Normalize training data

elimu-ai / ml-storybook-reading-level

🤖📚 Machine learning model which predicts the reading level of a storybook.

MIT License

3 stars 4 forks source link

Normalize training data #28

Open nya-elimu opened 2 months ago

nya-elimu commented 2 months ago

https://scikit-learn.org/stable/modules/generated/sklearn.preprocessing.normalize.html

Why? Why normalize the training data? To check if that would improve the accuracy score.

howdyDp commented 1 month ago

I was trying to normalize the data, i wanted to know what kind of normalization are you looking for ? min max normalization or z-scaled normalization and this is my first open source contribution so if you have any advice do let me know

jo-elimu commented 1 month ago

@howdyDp We are looking for whichever normalization technique would result in an improved accuracy score.

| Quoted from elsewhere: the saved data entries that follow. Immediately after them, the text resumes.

Ru 16.869 18.345 5.439
Ru 19.797 22.438 5.443
Ru 26.877 0.747 5.482
Ru 29.655 0.681 5.501
Ru 32.443 0.682 5.499
Ru 24.1 0.867 5.465
Ru 25.362 22.144 5.498
Ru 36.842 22.144 5.501
Ru 22.57 22.293 5.466
Ru 28.244 22.014 5.588
Ru 31.111 22.038 5.607
Ru 33.991 21.994 5.554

[!TIP] Try running python run_all_steps.py for each kind of normalization you want to try, and see if that results in improvements in step3_2_accuracy_score.txt and step3_2_mean_absolute_error.txt

And if it turns out that normalization does not improve the accuracy, then we wouldn't use normalization at all.

eve-b612 commented 1 month ago

Hi! I see the issue is still open, so I thought I would give this a try. This is my first contribution, I've normalised the data 3 ways and wanted to share the results. My work is in a jupyter notebook, I've forked the repo and created a new branch named 'normalisation-experiment'. I wanted to know which folder to upload this in the repo branch?

jo-elimu commented 1 month ago

@eve-b612 Feel free to open a pull request 🙂

You can add your code changes related to data processing to the step1_prepare folder.

eve-b612 commented 1 month ago

Sent the pull request for review! :)